Problem details. Below are the records. Retype exactly the lines between the lines holding "hydroxylated wz-ZnO(0001) (5.6" and "BE(Zn 2p3/2) relative", inclusive.

Records from a data collection

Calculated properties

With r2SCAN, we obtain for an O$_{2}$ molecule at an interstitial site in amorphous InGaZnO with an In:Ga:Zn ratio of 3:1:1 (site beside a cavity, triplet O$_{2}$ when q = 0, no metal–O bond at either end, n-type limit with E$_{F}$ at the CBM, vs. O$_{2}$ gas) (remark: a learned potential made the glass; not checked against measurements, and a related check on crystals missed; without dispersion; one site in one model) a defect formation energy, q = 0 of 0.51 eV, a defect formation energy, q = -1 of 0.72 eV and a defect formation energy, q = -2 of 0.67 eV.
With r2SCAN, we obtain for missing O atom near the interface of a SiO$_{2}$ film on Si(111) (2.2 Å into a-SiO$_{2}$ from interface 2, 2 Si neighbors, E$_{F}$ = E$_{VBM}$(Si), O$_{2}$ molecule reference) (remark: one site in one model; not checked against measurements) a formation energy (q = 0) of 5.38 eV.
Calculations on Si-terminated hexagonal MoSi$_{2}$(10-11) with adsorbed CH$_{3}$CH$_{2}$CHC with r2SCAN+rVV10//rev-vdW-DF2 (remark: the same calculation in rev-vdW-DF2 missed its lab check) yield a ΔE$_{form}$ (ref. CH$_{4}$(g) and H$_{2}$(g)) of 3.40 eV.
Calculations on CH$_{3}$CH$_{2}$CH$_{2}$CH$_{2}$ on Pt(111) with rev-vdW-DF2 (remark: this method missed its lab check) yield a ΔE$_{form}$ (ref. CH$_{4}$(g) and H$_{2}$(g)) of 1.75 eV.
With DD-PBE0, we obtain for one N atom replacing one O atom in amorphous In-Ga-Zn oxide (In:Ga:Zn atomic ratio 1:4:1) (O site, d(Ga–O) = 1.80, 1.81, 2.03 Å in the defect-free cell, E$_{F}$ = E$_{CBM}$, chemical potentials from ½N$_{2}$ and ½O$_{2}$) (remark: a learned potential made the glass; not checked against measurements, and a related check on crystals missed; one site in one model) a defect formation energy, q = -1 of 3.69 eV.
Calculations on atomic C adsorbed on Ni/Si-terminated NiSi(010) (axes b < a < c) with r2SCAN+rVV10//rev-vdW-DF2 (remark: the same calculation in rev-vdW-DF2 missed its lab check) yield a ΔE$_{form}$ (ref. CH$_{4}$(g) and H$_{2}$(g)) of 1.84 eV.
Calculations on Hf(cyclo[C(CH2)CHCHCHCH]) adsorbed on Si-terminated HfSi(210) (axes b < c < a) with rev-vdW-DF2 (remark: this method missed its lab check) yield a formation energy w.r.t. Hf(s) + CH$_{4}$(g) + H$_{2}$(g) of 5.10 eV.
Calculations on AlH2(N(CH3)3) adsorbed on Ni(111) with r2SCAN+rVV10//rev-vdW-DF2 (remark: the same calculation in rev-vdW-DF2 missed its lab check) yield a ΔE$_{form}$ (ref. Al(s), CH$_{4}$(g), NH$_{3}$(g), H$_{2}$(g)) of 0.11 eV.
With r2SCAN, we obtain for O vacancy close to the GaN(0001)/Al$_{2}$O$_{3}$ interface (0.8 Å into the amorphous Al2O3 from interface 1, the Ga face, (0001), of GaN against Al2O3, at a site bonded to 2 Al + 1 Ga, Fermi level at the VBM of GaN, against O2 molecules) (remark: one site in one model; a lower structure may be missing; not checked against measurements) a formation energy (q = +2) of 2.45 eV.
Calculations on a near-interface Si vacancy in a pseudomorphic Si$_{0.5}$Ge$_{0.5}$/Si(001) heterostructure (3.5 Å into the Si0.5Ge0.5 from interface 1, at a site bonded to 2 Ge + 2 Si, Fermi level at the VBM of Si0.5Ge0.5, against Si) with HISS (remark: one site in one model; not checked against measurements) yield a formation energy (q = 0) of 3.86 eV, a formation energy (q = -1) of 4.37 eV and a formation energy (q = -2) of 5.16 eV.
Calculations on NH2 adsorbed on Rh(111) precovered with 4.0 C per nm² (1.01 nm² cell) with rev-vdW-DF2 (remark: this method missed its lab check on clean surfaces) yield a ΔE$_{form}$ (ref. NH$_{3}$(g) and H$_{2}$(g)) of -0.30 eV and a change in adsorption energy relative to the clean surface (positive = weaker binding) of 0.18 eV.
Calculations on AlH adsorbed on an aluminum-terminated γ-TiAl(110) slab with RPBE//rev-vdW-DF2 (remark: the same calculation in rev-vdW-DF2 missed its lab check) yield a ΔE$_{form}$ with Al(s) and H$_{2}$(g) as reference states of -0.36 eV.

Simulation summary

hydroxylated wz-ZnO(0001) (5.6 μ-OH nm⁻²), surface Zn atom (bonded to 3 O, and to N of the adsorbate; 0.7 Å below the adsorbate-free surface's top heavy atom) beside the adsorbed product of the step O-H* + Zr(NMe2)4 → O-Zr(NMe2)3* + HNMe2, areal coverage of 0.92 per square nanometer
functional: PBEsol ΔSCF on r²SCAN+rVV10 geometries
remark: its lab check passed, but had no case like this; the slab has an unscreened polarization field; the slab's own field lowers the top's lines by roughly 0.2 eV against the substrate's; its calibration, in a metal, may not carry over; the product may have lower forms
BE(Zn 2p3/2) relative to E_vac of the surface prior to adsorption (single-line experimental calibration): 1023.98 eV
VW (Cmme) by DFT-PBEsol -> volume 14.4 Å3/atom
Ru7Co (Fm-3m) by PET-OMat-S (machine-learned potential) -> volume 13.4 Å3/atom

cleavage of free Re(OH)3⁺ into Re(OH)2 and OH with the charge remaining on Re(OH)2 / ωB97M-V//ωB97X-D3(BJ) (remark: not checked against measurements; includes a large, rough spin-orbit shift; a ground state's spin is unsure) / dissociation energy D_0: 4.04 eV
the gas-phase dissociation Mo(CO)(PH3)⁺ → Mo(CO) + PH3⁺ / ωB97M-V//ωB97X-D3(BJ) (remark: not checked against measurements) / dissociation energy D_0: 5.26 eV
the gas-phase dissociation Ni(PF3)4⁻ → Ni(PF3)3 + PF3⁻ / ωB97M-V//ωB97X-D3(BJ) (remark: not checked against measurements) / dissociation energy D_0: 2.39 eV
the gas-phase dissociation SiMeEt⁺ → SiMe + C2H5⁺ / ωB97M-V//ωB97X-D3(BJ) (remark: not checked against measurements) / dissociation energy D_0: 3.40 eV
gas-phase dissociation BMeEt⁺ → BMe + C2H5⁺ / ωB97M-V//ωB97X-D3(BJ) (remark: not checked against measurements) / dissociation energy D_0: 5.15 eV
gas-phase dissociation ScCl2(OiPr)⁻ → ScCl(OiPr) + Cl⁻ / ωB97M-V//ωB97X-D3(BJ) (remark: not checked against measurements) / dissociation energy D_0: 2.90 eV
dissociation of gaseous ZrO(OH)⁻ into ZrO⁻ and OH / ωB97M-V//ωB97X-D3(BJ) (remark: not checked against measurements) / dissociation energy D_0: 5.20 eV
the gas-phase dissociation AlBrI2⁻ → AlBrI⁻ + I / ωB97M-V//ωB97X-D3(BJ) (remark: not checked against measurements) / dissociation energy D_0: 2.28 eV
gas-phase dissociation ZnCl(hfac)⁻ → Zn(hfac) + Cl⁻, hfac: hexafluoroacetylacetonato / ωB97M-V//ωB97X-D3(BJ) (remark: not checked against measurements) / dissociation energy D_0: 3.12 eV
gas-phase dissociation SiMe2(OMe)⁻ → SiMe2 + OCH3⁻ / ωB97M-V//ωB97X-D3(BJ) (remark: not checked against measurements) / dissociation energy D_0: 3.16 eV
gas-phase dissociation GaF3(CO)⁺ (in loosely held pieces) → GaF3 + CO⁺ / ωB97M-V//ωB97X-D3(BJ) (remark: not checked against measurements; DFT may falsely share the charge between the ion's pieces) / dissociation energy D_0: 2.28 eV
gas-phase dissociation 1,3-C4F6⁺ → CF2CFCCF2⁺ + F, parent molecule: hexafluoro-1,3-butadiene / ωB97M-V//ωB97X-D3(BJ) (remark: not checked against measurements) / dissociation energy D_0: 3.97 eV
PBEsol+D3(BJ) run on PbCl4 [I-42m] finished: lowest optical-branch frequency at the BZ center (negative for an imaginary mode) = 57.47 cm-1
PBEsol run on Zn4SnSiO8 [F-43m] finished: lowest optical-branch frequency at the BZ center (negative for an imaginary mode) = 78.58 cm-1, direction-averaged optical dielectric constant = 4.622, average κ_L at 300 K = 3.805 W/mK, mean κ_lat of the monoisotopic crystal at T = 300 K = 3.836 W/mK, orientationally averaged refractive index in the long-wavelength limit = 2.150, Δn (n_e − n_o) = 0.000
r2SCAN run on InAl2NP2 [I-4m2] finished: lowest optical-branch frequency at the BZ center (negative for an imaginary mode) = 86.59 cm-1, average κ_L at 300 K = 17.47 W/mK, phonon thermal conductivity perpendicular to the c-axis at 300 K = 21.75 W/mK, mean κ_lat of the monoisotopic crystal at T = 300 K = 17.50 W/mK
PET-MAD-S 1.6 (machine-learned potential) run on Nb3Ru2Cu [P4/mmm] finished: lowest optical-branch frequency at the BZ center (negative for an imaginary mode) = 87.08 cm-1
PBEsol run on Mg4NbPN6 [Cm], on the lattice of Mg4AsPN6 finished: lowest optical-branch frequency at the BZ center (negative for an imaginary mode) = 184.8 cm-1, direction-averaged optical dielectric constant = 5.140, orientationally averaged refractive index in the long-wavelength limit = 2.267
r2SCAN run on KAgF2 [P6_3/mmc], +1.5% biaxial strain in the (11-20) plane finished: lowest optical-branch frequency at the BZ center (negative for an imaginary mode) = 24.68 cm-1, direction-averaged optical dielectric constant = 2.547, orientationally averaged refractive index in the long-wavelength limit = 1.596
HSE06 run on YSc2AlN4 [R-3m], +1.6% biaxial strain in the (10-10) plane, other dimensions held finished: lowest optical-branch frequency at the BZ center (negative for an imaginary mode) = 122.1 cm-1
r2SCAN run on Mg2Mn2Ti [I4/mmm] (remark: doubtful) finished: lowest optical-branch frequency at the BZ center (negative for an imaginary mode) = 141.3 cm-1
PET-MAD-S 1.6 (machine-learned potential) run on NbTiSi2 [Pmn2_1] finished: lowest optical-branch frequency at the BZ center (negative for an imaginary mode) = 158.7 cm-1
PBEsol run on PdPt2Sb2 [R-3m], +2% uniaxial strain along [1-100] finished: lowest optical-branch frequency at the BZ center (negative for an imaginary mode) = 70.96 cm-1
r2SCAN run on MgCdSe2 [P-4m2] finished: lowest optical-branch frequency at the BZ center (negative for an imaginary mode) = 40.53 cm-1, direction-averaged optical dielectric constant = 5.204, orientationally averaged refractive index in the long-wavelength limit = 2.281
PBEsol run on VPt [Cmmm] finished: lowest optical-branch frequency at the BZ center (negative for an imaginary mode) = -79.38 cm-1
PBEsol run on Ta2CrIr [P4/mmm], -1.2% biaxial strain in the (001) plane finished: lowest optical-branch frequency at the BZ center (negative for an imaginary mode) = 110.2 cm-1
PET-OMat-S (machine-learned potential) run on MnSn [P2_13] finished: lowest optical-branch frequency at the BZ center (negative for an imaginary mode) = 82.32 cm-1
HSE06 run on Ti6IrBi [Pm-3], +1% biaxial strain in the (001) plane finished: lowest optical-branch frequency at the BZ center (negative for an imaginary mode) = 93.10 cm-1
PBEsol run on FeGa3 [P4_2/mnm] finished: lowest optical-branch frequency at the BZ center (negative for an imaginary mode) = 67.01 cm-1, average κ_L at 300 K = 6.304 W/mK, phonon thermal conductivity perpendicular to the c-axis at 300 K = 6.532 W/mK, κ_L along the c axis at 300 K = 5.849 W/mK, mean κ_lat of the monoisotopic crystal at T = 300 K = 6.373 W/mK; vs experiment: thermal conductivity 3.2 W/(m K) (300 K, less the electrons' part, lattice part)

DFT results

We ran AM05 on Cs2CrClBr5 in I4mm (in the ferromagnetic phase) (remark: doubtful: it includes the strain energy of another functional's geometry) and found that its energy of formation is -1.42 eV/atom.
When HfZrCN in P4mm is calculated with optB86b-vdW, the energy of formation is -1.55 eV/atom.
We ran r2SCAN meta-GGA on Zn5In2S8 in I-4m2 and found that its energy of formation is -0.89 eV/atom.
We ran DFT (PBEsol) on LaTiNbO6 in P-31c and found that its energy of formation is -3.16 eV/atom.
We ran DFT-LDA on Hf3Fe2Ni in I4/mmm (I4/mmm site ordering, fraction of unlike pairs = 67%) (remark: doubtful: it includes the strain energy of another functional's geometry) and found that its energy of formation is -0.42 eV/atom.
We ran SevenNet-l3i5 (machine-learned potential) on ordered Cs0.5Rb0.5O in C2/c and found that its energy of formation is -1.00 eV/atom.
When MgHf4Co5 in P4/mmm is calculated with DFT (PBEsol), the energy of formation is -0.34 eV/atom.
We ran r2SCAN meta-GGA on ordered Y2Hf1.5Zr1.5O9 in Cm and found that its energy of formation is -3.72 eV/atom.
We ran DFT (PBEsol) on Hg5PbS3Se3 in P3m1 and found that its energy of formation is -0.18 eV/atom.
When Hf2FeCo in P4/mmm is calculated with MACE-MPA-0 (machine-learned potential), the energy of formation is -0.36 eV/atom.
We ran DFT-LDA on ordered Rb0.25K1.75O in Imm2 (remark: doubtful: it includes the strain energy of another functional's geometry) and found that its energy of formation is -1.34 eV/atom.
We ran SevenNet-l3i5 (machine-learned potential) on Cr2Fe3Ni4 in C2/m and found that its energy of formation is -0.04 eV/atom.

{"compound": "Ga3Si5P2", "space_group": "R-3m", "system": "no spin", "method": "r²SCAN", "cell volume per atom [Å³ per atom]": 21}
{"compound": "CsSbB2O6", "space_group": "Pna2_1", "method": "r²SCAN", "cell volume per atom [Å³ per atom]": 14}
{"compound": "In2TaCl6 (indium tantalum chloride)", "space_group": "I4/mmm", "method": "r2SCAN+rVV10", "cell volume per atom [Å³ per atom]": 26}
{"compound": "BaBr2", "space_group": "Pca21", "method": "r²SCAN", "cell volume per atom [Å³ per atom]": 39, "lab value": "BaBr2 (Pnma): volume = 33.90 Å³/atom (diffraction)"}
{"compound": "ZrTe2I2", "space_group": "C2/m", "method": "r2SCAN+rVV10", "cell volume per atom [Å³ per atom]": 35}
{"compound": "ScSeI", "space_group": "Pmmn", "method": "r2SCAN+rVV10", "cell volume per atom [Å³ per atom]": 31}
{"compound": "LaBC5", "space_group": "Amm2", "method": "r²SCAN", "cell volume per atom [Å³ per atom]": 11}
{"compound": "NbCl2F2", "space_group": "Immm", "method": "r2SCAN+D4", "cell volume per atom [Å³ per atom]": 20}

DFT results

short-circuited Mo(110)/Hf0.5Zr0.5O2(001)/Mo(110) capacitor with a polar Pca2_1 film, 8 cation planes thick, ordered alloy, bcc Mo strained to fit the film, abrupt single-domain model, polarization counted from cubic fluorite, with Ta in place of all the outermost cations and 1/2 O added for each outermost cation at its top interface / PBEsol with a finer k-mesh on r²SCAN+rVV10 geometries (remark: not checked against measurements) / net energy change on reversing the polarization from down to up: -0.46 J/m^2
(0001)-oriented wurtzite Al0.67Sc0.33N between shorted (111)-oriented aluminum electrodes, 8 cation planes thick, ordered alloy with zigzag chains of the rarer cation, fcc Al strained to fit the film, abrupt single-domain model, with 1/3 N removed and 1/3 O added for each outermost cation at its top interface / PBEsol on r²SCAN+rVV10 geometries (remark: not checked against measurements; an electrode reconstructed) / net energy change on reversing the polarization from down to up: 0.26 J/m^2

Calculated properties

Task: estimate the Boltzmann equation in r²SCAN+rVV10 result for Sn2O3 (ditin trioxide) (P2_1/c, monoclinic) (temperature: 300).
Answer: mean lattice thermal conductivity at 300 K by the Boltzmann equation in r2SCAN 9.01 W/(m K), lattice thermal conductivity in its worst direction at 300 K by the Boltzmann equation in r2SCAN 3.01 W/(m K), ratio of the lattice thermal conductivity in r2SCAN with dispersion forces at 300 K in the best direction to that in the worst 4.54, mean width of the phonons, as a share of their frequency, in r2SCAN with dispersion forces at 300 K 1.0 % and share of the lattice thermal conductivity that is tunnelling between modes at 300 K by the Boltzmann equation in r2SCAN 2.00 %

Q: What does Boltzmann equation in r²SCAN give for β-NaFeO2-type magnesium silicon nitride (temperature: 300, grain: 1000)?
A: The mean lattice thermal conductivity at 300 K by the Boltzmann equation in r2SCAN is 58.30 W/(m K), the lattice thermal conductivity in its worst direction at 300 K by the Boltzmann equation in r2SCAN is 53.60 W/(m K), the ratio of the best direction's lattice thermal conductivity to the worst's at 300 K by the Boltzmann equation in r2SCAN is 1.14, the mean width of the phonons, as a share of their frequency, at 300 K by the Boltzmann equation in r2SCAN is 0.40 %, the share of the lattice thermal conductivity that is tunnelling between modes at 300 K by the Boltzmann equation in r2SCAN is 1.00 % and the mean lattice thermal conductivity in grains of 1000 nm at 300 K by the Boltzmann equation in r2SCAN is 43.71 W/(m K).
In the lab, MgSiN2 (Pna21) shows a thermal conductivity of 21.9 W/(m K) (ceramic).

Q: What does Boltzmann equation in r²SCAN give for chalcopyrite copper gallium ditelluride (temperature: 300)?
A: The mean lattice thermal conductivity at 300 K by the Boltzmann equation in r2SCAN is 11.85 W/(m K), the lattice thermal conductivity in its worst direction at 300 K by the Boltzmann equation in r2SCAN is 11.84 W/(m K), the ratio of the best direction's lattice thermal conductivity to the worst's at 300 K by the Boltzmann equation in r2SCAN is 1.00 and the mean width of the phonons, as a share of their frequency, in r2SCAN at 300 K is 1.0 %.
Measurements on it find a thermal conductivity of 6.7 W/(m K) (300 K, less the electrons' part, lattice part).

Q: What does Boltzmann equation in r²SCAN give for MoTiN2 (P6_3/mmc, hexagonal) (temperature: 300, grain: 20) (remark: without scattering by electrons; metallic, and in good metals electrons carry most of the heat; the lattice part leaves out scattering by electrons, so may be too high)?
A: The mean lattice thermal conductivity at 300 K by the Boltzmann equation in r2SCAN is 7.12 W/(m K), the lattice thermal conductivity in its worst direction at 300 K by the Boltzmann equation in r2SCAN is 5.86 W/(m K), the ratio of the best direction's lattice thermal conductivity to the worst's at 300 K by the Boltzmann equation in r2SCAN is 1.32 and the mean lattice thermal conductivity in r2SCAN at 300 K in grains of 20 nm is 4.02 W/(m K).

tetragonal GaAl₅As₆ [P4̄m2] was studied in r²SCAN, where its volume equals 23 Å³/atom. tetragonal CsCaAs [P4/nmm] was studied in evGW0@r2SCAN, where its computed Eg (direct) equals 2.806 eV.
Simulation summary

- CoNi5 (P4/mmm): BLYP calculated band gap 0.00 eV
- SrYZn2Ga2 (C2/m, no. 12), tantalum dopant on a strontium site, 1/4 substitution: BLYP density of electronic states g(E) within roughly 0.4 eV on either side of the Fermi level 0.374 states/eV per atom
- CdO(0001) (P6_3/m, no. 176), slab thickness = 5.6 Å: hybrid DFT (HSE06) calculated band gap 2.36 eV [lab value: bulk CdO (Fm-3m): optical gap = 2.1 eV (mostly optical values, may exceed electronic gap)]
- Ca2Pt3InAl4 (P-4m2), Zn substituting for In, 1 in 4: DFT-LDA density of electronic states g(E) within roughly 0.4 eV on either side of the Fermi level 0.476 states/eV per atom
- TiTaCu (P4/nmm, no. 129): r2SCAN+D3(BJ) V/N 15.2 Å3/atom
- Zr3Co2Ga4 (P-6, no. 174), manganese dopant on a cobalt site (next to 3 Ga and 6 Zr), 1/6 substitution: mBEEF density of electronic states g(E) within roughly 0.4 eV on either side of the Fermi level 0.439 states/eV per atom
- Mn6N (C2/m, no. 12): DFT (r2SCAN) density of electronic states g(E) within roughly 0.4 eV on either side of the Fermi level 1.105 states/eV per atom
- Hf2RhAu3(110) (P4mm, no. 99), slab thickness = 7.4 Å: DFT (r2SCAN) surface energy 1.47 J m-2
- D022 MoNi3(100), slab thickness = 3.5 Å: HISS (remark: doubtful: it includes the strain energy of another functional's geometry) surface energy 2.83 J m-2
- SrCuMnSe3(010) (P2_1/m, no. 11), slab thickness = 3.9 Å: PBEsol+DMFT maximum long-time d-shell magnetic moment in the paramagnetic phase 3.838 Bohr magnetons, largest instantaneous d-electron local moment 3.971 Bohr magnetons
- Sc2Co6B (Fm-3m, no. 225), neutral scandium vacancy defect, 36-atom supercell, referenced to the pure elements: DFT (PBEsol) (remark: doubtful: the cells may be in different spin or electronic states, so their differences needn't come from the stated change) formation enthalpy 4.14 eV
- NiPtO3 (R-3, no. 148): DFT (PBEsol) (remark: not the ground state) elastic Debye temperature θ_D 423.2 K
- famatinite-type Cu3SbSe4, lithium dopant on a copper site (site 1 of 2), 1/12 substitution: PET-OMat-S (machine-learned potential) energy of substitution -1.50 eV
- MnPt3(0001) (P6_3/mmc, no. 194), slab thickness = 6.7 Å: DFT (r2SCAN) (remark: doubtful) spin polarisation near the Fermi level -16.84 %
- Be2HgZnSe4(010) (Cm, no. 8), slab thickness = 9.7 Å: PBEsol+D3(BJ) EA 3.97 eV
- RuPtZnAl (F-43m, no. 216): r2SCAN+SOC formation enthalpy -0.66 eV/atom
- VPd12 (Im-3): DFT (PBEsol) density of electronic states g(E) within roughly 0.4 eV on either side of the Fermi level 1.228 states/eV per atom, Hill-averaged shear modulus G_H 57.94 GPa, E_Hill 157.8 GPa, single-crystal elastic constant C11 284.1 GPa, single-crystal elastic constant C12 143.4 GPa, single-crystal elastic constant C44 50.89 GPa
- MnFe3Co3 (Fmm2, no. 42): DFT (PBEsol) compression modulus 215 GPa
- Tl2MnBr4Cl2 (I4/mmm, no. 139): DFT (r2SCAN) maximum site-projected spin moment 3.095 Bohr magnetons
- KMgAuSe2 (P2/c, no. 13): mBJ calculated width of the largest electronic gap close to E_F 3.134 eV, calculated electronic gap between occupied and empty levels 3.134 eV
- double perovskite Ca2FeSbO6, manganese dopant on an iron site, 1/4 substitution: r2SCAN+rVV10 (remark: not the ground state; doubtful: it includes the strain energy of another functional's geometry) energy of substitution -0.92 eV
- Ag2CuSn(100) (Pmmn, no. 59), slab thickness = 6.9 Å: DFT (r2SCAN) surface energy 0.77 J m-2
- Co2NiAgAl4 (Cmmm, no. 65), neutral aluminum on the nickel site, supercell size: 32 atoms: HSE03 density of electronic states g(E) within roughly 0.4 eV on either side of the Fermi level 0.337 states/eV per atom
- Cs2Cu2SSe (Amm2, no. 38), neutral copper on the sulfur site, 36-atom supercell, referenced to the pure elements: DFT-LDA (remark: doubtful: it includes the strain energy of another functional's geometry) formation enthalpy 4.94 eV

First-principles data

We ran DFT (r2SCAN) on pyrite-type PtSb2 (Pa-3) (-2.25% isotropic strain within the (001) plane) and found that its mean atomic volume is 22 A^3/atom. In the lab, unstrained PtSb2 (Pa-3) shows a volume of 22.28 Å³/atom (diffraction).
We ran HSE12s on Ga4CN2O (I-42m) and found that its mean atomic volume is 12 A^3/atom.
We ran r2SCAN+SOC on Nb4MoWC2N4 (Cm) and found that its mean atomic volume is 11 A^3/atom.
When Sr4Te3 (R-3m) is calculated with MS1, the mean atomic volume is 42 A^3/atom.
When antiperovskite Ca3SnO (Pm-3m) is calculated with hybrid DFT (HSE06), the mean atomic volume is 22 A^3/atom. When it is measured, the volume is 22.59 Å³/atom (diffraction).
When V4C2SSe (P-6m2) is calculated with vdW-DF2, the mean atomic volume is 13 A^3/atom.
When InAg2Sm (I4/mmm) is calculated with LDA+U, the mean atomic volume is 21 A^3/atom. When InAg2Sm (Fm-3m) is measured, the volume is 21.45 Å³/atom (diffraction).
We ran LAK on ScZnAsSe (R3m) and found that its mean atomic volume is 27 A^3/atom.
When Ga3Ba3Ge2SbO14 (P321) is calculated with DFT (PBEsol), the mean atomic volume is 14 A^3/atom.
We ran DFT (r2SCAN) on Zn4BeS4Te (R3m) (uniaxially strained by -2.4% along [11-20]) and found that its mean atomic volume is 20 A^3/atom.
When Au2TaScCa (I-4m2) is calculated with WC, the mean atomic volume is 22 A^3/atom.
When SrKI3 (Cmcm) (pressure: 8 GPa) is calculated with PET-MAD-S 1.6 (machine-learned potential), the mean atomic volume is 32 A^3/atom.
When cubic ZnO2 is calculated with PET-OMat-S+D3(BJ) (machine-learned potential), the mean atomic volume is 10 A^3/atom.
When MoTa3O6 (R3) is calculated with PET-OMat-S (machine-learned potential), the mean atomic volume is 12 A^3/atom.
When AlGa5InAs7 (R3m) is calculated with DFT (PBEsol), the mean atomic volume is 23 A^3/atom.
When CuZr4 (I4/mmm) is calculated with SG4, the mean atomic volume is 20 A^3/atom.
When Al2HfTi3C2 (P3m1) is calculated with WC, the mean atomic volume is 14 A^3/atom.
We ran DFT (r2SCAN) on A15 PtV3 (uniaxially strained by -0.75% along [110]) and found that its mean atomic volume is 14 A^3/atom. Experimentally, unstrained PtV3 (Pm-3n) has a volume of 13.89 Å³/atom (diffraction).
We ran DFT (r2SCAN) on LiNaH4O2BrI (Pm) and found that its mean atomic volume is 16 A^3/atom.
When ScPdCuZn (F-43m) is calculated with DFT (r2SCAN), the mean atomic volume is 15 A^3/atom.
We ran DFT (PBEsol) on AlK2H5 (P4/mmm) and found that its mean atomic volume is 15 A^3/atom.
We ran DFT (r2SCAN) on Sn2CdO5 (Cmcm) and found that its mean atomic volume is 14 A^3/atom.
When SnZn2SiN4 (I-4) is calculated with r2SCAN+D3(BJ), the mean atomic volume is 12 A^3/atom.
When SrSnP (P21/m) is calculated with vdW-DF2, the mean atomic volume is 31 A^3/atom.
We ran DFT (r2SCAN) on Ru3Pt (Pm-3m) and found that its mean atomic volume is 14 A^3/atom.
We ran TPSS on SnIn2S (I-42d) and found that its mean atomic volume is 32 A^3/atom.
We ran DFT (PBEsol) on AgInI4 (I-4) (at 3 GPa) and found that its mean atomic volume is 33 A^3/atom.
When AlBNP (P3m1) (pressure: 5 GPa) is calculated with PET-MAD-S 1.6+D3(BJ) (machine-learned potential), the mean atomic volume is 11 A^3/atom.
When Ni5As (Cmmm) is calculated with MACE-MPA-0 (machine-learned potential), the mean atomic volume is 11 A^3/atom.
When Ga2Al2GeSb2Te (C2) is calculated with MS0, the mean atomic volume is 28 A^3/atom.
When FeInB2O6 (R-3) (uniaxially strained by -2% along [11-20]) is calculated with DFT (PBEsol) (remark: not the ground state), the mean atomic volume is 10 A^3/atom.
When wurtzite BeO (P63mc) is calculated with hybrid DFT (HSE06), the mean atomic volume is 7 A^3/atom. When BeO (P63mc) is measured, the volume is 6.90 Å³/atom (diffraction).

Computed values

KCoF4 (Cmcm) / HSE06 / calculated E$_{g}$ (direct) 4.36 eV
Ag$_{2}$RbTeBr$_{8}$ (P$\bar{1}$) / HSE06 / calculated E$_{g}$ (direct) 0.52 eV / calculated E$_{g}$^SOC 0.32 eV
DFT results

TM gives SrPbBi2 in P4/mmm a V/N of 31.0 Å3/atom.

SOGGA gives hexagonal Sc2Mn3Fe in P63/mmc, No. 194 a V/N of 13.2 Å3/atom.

Answer space.
hydroxylated wz-ZnO(0001) (5.6 μ-OH nm⁻²), surface Zn atom (bonded to 3 O, and to N of the adsorbate; 0.7 Å below the adsorbate-free surface's top heavy atom) beside the adsorbed product of the step O-H* + Zr(NMe2)4 → O-Zr(NMe2)3* + HNMe2, areal coverage of 0.92 per square nanometer
functional: PBEsol ΔSCF on r²SCAN+rVV10 geometries
remark: its lab check passed, but had no case like this; the slab has an unscreened polarization field; the slab's own field lowers the top's lines by roughly 0.2 eV against the substrate's; its calibration, in a metal, may not carry over; the product may have lower forms
BE(Zn 2p3/2) relative to E_vac of the surface prior to adsorption (single-line experimental calibration): 1023.98 eV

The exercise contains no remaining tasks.